The Core Restart Policies

You have a few main options here, each with a very specific job. Don’t just slap always on everything and call it a day. That’s the equivalent of using duct tape to fix a server—it might hold, but it’s not exactly elegant.

The on-failure policy is your sensible default, the workhorse of the bunch. It does exactly what it sounds like: it restarts the service if it exits with a non-zero exit code or if it’s terminated by a signal (like a segmentation fault). This is the policy you want for most long-running daemons. It assumes that a non-zero exit means “something went wrong, try again.”

[Service]
Type=simple
ExecStart=/usr/bin/my-awesome-daemon
Restart=on-failure
# This is the gold standard. Use it.

Then there’s always. This is the overbearing parent of restart policies. The service will restart no matter why it stopped—clean exit (exit code 0), crash, signal, you name it. This is crucial for services that must be running at all times, but it’s a terrible choice for oneshot tasks or services that might exit cleanly under normal operation. If your service exits with code 0 and has Restart=always, systemd will just keep relaunching it in an infinite loop. Don’t be that person.

[Service]
Type=simple
ExecStart=/usr/bin/my-needy-daemon
Restart=always
# Only use this if the service should NEVER be stopped, even intentionally.

Finally, we have on-abnormal. This one is a bit more nuanced. It restarts the service only if it was terminated by an unhandled exception (a signal), not a clean exit. This is less common but useful for services where a crash (signal) is a restart-worthy event, but a planned stop (exit code 0) is not.

The Devil’s in the Details: Exit Codes and Signals

Here’s where the designers, in their infinite wisdom, made a choice you need to understand. on-failure triggers on any non-zero exit code or on any signal termination. But what’s a “failure”? Your application gets to decide that by its exit code. 1? Failure. 4? Also failure. 0? Success. This is why your application should have sensible exit codes. If your task runs and finds no work to do, exiting 0 is correct. If it exits 1 because there’s no work, on-failure will unnecessarily restart it. Be intentional with your exit codes.
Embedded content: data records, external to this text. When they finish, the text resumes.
Relaxed structures from a DFT study of these cases:
- a top Hf atom (originally bonded to 4 O and 3 Cl) carrying 1 TMEDA (TMEDA = tetramethylethylenediamine) on chlorinated monoclinic HfO2(-111), with 9.2 Cl per nm²
- the reaction Hf* + TMEDA(g) → Hf(TMEDA)* (TMEDA = tetramethylethylenediamine) at a top Hf atom (originally bonded to 4 O and 3 Cl) on chlorinated monoclinic HfO2(-111), with 9.2 Cl per nm²
- the reaction Hf(TMEDA)* + 4 Cl* → Hf vacancy + HfCl4(TMEDA)(g) (TMEDA = tetramethylethylenediamine) at a top Hf atom (originally bonded to 4 O and 3 Cl) on chlorinated monoclinic HfO2(-111), with 9.2 Cl per nm²
- the reaction Hf* + 4 Cl* → Hf vacancy + HfCl4(g) at a top Hf atom (originally bonded to 4 O and 3 Cl) on chlorinated monoclinic HfO2(-111), with 9.2 Cl per nm²
- the reaction Hf* + 4 Cl* + TMEDA(g) → Hf vacancy + HfCl4(TMEDA)(g) (TMEDA = tetramethylethylenediamine) at a top Hf atom (originally bonded to 4 O and 3 Cl) on chlorinated monoclinic HfO2(-111), with 9.2 Cl per nm²

They can include metastable forms and reference structures, such as a clean host or a free molecule. Learned potentials proposed many of the starting structures, and made any amorphous part.

A slab (C6Cl24H16Hf36N2O60), relaxed in r2SCAN+rVV10 with the first 42 atoms held:
144
Lattice="11.8704 0 0 -4.9449 11.0328 0 0 0 30" pbc="T T F"
Cl 4.511 2.11 6
Cl -1.092 5.788 6.001
Cl 5.171 9.465 6
Cl -0.351 2.509 6.469
Cl 5.913 6.187 6.468
Cl 0.31 9.863 6.469
Cl 7.944 3.608 6.684
Cl 2.34 7.286 6.684
Cl -3.265 10.963 6.684
Cl 7.888 0.628 6.99
Cl 2.283 4.305 6.99
Cl -3.322 7.982 6.99
O 10.39 0.469 8.192
Hf 9.594 2.335 8.177
O 4.785 4.146 8.191
Hf 3.989 6.012 8.177
O -0.821 7.824 8.192
Hf -1.616 9.69 8.177
Hf 3.752 2.41 8.281
Hf -1.853 6.087 8.281
Hf 4.413 9.765 8.281
O 4.139 0.48 8.472
O -1.466 4.158 8.473
O 4.799 7.835 8.473
Hf 6.124 0.074 8.667
Hf 0.519 3.752 8.666
Hf 6.784 7.429 8.666
O 1.78 2.051 8.759
O 8.045 5.729 8.76
O 2.44 9.406 8.759
Hf 0.452 0.42 8.874
Hf 6.717 4.098 8.874
Hf 1.112 7.775 8.874
O 5.896 2.092 9.122
O 0.29 5.77 9.121
O 6.556 9.447 9.121
O -0.585 2.196 9.509
O 5.681 5.873 9.509
O 0.076 9.551 9.509
O 8.383 2.891 9.671
O 2.777 6.569 9.671
O -2.828 10.246 9.671
O 3.763 2.925 10.358
O -1.873 6.582 10.409
O 4.446 10.295 10.386
O 6.617 0.192 10.734
O 0.998 3.856 10.727
O 7.285 7.55 10.75
O 0.234 0.274 10.994
O 6.49 3.982 10.964
O 0.881 7.646 10.995
Hf 5.467 2.004 11.224
Hf -0.169 5.697 11.244
Hf 6.1 9.375 11.279
O 4.844 7.761 11.391
O 4.204 0.399 11.486
O -1.408 4.093 11.53
Hf -0.276 2.286 11.619
Hf 5.978 5.968 11.574
Hf 8.501 3.507 11.737
Hf 2.915 7.194 11.723
Hf 0.387 9.65 11.657
Hf -2.677 10.803 11.697
O -1.558 9.025 11.83
Hf 8.385 0.112 11.943
O 9.671 1.708 11.871
Hf 2.785 3.769 11.921
O 4.067 5.366 11.873
Hf -2.838 7.42 12.006
O 1.786 1.806 12.298
O 2.453 9.215 12.269
O 7.943 5.517 12.386
O 7.227 1.984 12.452
O 1.587 5.579 12.466
O -3.964 9.261 12.573
O 4.495 2.841 12.786
O -1.093 6.571 12.876
O 5.158 10.184 12.887
O -0.156 2.715 13.631
O 0.466 10.036 13.662
O 3.048 7.246 13.767
O -2.293 10.934 13.826
O 8.867 3.596 13.896
O 8.015 0.089 14.015
O 2.528 3.733 14.042
Cl 5.841 6.834 13.951
O -3.179 7.325 14.183
Hf 1.536 1.665 14.416
Hf 2.249 9.046 14.462
O 0.26 0.094 14.561
O 6.46 3.86 14.565
Hf 1.944 5.714 14.562
Hf 7.628 2.008 14.702
Hf 4.557 3.139 14.724
Hf 7.813 5.395 14.689
Hf -3.427 9.366 14.714
Hf -1.061 6.88 14.841
Hf 5.108 10.668 14.841
O 5.679 1.416 14.915
O 0.097 5.057 14.853
O 0.895 7.484 14.933
Hf -1.274 3.505 15.093
O -1.476 8.87 15.127
Hf -0.639 10.882 15.18
O 9.699 1.58 15.257
O 3.308 1.718 15.441
O 3.853 9.299 15.536
O -2.218 5.306 15.582
Cl 3.896 5.162 16.132
Cl 6.554 9.007 16.29
Cl 0.469 2.564 16.64
Cl 1.096 9.991 16.702
Cl 7.078 5.911 16.911
Cl -2.58 10.581 16.938
Cl 7.659 2.528 17.076
Cl 1.116 6.132 17.689
H 3.688 7.192 17.861
H 2.832 8.699 18.189
H 2.457 3.95 18.255
C 3.622 8.039 18.535
H 4.576 8.575 18.522
H 4.203 5.365 18.696
H 3.424 2.852 19.274
C 2.597 3.57 19.261
H 1.683 3.075 19.582
C 4.192 5.298 19.782
N 3.319 7.604 19.924
Cl 0.021 8.476 19.895
H 5.019 4.639 20.07
H 5.363 7.063 20.123
N 2.896 4.69 20.188
Hf 1.188 6.449 20.159
Cl -0.442 4.766 20.43
C 4.376 6.667 20.391
H 2.633 9.537 20.41
H 4.378 9.282 20.656
C 3.384 8.832 20.758
H 3.74 3.248 21.482
C 3.038 4.086 21.538
H 4.315 6.621 21.48
H 3.192 8.587 21.798
H 2.067 3.727 21.873
H 3.397 4.82 22.252
Cl 1.525 6.725 22.501

A molecule (C6Cl4H16HfN2), relaxed in r2SCAN+rVV10:
29
C6Cl4H16HfN2
Hf 1.841 -0.264 0.303
Cl 2.075 0.88 -1.807
Cl 1.077 -1.331 2.327
Cl 3.29 1.185 1.463
Cl 3.128 -2.104 -0.406
N -0.156 -1.332 -0.673
C -0.162 -1.326 -2.156
C -0.304 -2.751 -0.268
C -1.325 -0.574 -0.163
C -1.099 0.92 -0.236
N 0.01 1.353 0.649
C -0.463 1.415 2.053
C 0.391 2.739 0.282
H 0.741 -1.817 -2.515
H -1.043 -1.867 -2.517
H -0.167 -0.312 -2.54
H 0.539 -3.319 -0.654
H -1.235 -3.153 -0.681
H -0.315 -2.828 0.815
H -1.487 -0.884 0.87
H -2.221 -0.845 -0.736
H -2.02 1.451 0.038
H -0.837 1.217 -1.253
H 0.379 1.657 2.699
H -1.23 2.192 2.142
H -0.865 0.459 2.37
H -0.476 3.398 0.399
H 1.191 3.072 0.939
H 0.743 2.766 -0.744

Avoiding the Restart Loop of Despair

This is the big pitfall. You’ve set Restart=always, your service has a bug and exits immediately with code 0, and now systemd is stuck trying to restart it every 100ms until the heat death of the universe. To save you from your own configuration, systemd has two crucial safety valves: RestartSec= and StartLimitBurst=.

RestartSec is the breath your service takes between restart attempts. The default is 100ms, which is a great way to DOS your own machine if the service fails immediately. Be kind to your CPU. If a service is failing, give it a second to cool off.

[Service]
ExecStart=/usr/bin/my-flaky-daemon
Restart=on-failure
RestartSec=5s
# Wait 5 seconds before trying again. Much more civilized.

StartLimitBurst and StartLimitIntervalSec work together to say “okay, that’s enough.” If the service restarts more than StartLimitBurst times within the StartLimitIntervalSec window, systemd gives up and stops trying. It’s an intervention.

[Service]
ExecStart=/usr/bin/my-very-flaky-daemon
Restart=on-failure
RestartSec=5s
StartLimitBurst=3
StartLimitIntervalSec=120
# If it fails 3 times in 2 minutes, stop trying. You need to go check the logs.

So, Which One Should You Actually Use?

Here’s the simple heuristic: for 95% of services, use Restart=on-failure. It’s the sane default. It handles crashes and errors perfectly and gets out of the way for clean stops. Use Restart=always only for those truly critical, must-be-always-on services, and only if you are certain they never exit cleanly under normal circumstances. And for goodness sake, always pair a aggressive restart policy with a sensible RestartSec and start limit. Your monitoring system will thank you.